Well I replaced the silica with the new live sand and I did not rinse the sand....
Now, not the end of the world but a HUGE pain when I move something around in the tank or scrub my walls I get instant sand clouds! The water gets murky and stays like it for hours. So currently I have polishing pads in place of my carbon in the sump of the fluval. Also have a small aqueon quiet flow filter stuffed with more polishing pads.
I stir up the sand to get the smaller particles to float around in hopes the filter pad will pick them up. I've been doing this process for 2 days now and I'm curios to see if anyone has any better ideas for me.
 

arcab4

The Big Fish
The Big Fish
Oct 22, 2002
1,554
30
48
42
Sunny Southern California
#2
is there a sump? i've done in the past is vacuum the water into a filter bag into my sump so the water just goes back into the tank and the filter bag catches the particles.

manually stirring the sand top? might take awhile. how about adjusting your powerheads to have the water flow stir up the sand and hopefully it'll be a faster process.
 

CAPSLOCK

Elite Fish
Jul 19, 2004
3,682
33
48
35
Cape Cod
#3
Option A: Stir up the sand intentionally, as much as possible. Get all those little particulates up into the water column. Then siphon out almost all the water while all the particulates are suspended in it (go right down to the sand if no fish, or leave them just enough water to stay submerged if there are fish). Pour the water through a filter sock or some such, ideally until it runs clear - this will mean rinsing out the filter sock in the middle of this, probably multiple times. Or just do it as a huge water change with all new water, and don't bother trying to clear up the old water - in that case, make sure to match the temp & salinity very closely to your tank water. With such a small volume of water, just changing it out might be less aggravating than trying to clean it. From experience, it is amazing how nicely a 95% water change removes non-rinsed-sand syndrome...

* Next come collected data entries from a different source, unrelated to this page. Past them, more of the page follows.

| crystal | symmetry | functional | solar absorptance of an opaque sample [%] |
|---|---|---|---|
| CaAg₂Bi₂ | I4/mmm, #139 | ML-r2SCAN+rVV10 | 46.6 |
| HfNbCu₂Ga₄ | P4mm, #99 | ML-r²SCAN | 45.3 |
| Ti₃In₄ | C222₁, #20 | ML-r²SCAN | 45.5 |
| Mg₂C₅B₂As | P4/mbm, #127 | ML-r²SCAN | 57.7 |
| MgCu₈Ge₂ | C2/m, #12 | ML-r²SCAN | 27.2 |
| ZrSiAlN | P-6m2 | ML-r²SCAN | 42.7 |
| Ce₃InN | Cmcm, #63 | ML-r²SCAN | 45.1 |
| La₃NiRh₂In₃ | C2/m, #12 | ML-r²SCAN | 42.9 |
| SrMgPt₂P₂ | P-3m1, #164 | ML-r²SCAN | 45.2 |
| Ti₅GaZn₄ | P4/mmm, #123 | ML-r²SCAN | 44.3 |
| K₈AlTe₆ | P6₃/m, #176 | ML-r2SCAN+rVV10 | 83.2 |
| Y₃Pd₄Sn₄ | Immm, #71 | ML-r²SCAN | 48.3 |
| GeAu2 | P-3m1 | ML-r²SCAN | 23.7 |
| Sn3NbS4 | Cmmm | ML-r2SCAN+rVV10 | 49.3 |
| Er₄LuNi₁₃B₆ | I2₁2₁2₁, #24 | ML-r²SCAN | 40.4 |
| ReGe₂ | P-6m2, #187 | ML-r²SCAN | 53.3 |
| NiIr₃Ag₂ | P-3m1, #164 | ML-r²SCAN | 25.9 |
| SrAuGa₂Al | Imm2, #44 | ML-r²SCAN | 38.3 |
| La₃TeZn₂ | P4/mmm, #123 | ML-r²SCAN | 43.9 |
| La3RhAg2 | P4/mmm | ML-r²SCAN | 43.0 |
| Cr₄Si₃W₂Se₁₃ | P-4m2, #115 | ML-r²SCAN | 68.5 |
| Er₂Sc₄B₂Pd₅Pt₂ | P1, #1 | ML-r²SCAN | 45.2 |
| MgRhCu | Pnma, #62 | ML-r²SCAN | 38.6 |
| LaCo2Ge2 | P4/nmm | ML-r²SCAN | 46.1 |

Option B: Use a siphon hose (like the hose on a gravel vacuum, with the vacuum portion removed so you just have the hose) and siphon up the sand itself, rinse the everloving bejeezus out of it, and return the sand. The siphon hose is big enough to pull up the sand pretty well, although with the small volume of water you're working with you might find that you're still siphoning up too much water, and essentially you'll end up doing Option A regardless. But you'll have most or all of the sand out of the tank to be more thoroughly rinsed.

Either way, stuff the aqueon filter with some filter floss to catch any remaining particles once the tank is refilled. Obviously, also turn off the main tank pump when you stir all the sand up, little sand particles gum the motor right up and can ruin it.

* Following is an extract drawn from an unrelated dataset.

# Output of a DFT surrogate for possibly hypothetical materials (not first-principles results)

formula, symmetry, functional, m_h* [mₑ]
rhombohedral Br₁₈Ca₃IK₁₂Li, R3̄c, ML-r2SCAN+rVV10, 7.3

Aiming a powerhead at the sand to stir everything up, and having a filter sock / lots of filter floss to catch the particles will also work, although is not great for your pumps in the meantime.
 

Nano-joe

Small Fish
Jun 16, 2016
12
0
1
#4
is there a sump? i've done in the past is vacuum the water into a filter bag into my sump so the water just goes back into the tank and the filter bag catches the particles.

manually stirring the sand top? might take awhile. how about adjusting your powerheads to have the water flow stir up the sand and hopefully it'll be a faster process.
Yeah I think I'm going to try the filter sock, thank you!
 

FreshyFresh

Superstar Fish
Jan 11, 2013
1,337
23
38
East Aurora, NY
#5
How small is this nano tank? A tiny tank with sand is always going to be a challenge when removing/adding water. You have to be super gentle. I find it odd that the expensive sand you bought is such a hassle? I've got cheap black sand (that is extremely fine) from Petco that is no hassle at all in my 29g aside from it shows everything.

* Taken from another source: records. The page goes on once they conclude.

Properties predicted by machine learning for possibly hypothetical materials (not calculations).

ML-HSE06 run on triclinic Al₂MoO₆ (P-1, no. 2) finished: refractive index = 1.91
ML-HSE06 run on monoclinic Sn₂Sb₂O₇ (P2₁/c, no. 14) finished: refractive index = 2.11
ML-r²SCAN and r²SCAN+rVV10 run on Si2SnS6 (P21/c) finished: refractive index = 2.29
ML-HSE06 run on triclinic CaAg₂SiSeS₃ (P1, no. 1) finished: refractive index = 2.39
ML-r²SCAN, of the electrons alone, at long wavelengths run on rhombohedral KSbS₂ (R-3m, no. 166) finished: refractive index = 2.79
ML-r²SCAN, of the electrons alone, at long wavelengths run on monoclinic NaScS₂ (C2/c, no. 15) finished: refractive index = 2.33
ML-r²SCAN and r²SCAN+rVV10 run on hexagonal In₅Cu₃Ag₄Te₁₆P₂ (P6₃mc, no. 186) finished: refractive index = 3.55
ML-r²SCANh, of the electrons alone, at long wavelengths run on AgGaS2 (I-42d) finished: refractive index = 2.42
Task: estimate the ML-r2SCAN with HSE06 band edges result for LaSe on ZnSe(001) (remark: this method failed a lab check).
Answer: n-type barrier height 0.81 eV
two-layer SnPS3 slab; ML-r²SCAN+rVV10 (remark: this method failed a lab check); interfacial work of separation 0.24 J/m²
bilayer AgSb2S4; ML-r²SCAN+rVV10 (remark: this method failed a lab check); interfacial work of separation 0.40 J/m²
two-layer FeTe2Se slab; ML-r²SCAN+rVV10 (remark: this method failed a lab check); interfacial work of separation 0.41 J/m²
bilayer MgBr2; ML-r²SCAN+rVV10 (remark: this method failed a lab check); interfacial work of separation 0.17 J/m²
two-layer NiSiTe slab; ML-r²SCAN+rVV10 (remark: this method failed a lab check); interfacial work of separation 0.43 J/m²
bilayer NbS2I2; ML-r²SCAN+rVV10 (remark: this method failed a lab check); interfacial work of separation 0.23 J/m²
two-layer SnAs2Se4 slab; ML-r²SCAN+rVV10 (remark: this method failed a lab check); interfacial work of separation 0.33 J/m²
two-layer TaPdTe4 slab; ML-r²SCAN+rVV10 (remark: this method failed a lab check); interfacial work of separation 0.37 J/m²
two-layer GeSeS slab; ML-r²SCAN+rVV10 (remark: this method failed a lab check); interfacial work of separation 0.25 J/m²
two-layer AlOBr slab; ML-r²SCAN+rVV10 (remark: this method failed a lab check); interfacial work of separation 0.22 J/m²
two-layer TiSiTe slab; ML-r²SCAN+rVV10 (remark: this method failed a lab check); interfacial work of separation 0.46 J/m²
two-layer PdTe slab; ML-r²SCAN+rVV10 (remark: this method failed a lab check); interfacial work of separation 0.76 J/m²
two-layer Ta2CS2 slab; ML-r²SCAN+rVV10 (remark: this method failed a lab check); interfacial work of separation 0.38 J/m²
two-layer Sr2Ga2Se5 slab; ML-r²SCAN+rVV10 (remark: this method failed a lab check); interfacial work of separation 0.28 J/m²
two-layer CaCl2O4 slab; ML-r²SCAN+rVV10 (remark: this method failed a lab check); interfacial work of separation 0.31 J/m²
two-layer IrNiTe4 slab; ML-r²SCAN+rVV10 (remark: this method failed a lab check); interfacial work of separation 0.75 J/m²
bilayer Hf3Te2; ML-r²SCAN+rVV10 (remark: this method failed a lab check); interfacial work of separation 0.46 J/m²
two-layer TiTeS slab; ML-r²SCAN+rVV10 (remark: this method failed a lab check); interfacial work of separation 0.32 J/m²
two-layer CuInAs2Se6 slab; ML-r²SCAN+rVV10 (remark: this method failed a lab check); interfacial work of separation 0.29 J/m²
bilayer Cu2WS4; ML-r²SCAN+rVV10 (remark: this method failed a lab check); interfacial work of separation 0.27 J/m²
two-layer TlGeTe3 slab; ML-r²SCAN+rVV10 (remark: this method failed a lab check); interfacial work of separation 0.32 J/m²
bilayer LuAsS4; ML-r²SCAN+rVV10 (remark: this method failed a lab check); interfacial work of separation 0.24 J/m²
two-layer AgC6N6H4O2 slab; ML-r²SCAN+rVV10 (remark: this method failed a lab check); interfacial work of separation 0.26 J/m²
bilayer In2Te5 (group 15); ML-r²SCAN+rVV10 (remark: this method failed a lab check); interfacial work of separation 0.28 J/m²
two-layer SrSeO3 slab; ML-r²SCAN+rVV10 (remark: this method failed a lab check); interfacial work of separation 0.32 J/m²
bilayer Ti2PS2; ML-r²SCAN+rVV10 (remark: this method failed a lab check); interfacial work of separation 0.37 J/m²
bilayer SnF4; ML-r²SCAN+rVV10 (remark: this method failed a lab check); interfacial work of separation 0.47 J/m²
two-layer LuCoTe4 slab; ML-r²SCAN+rVV10 (remark: this method failed a lab check); interfacial work of separation 0.42 J/m²
two-layer CuSe2I slab; ML-r²SCAN+rVV10 (remark: this method failed a lab check); interfacial work of separation 0.28 J/m²
two-layer AgC2P2H2S2Br slab; ML-r²SCAN+rVV10 (remark: this method failed a lab check); interfacial work of separation 0.26 J/m²
two-layer WSSe slab; ML-r²SCAN+rVV10 (remark: this method failed a lab check); interfacial work of separation 0.35 J/m²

The particles the your aqueon quiet flow is sucking up is going to destroy the impeller assembly. Unfiltered water passes through the impeller before it hits the media on HOB filters. You should throw a sponge over the intake.
 

Nano-joe

Small Fish
Jun 16, 2016
12
0
1
#6
Thanks for all th replies with some solid advice I've taken into consideration and might actually try some of them. As of right now for an update, I've purchased a cp1 fluval power head that should be here Friday to create more flow. I'm hoping this flow stirs the sand up slightly enough over time for this issue to subside. Right now I'm combating algae. Woo! Thanks again all! Anymore advice I would love to read more on.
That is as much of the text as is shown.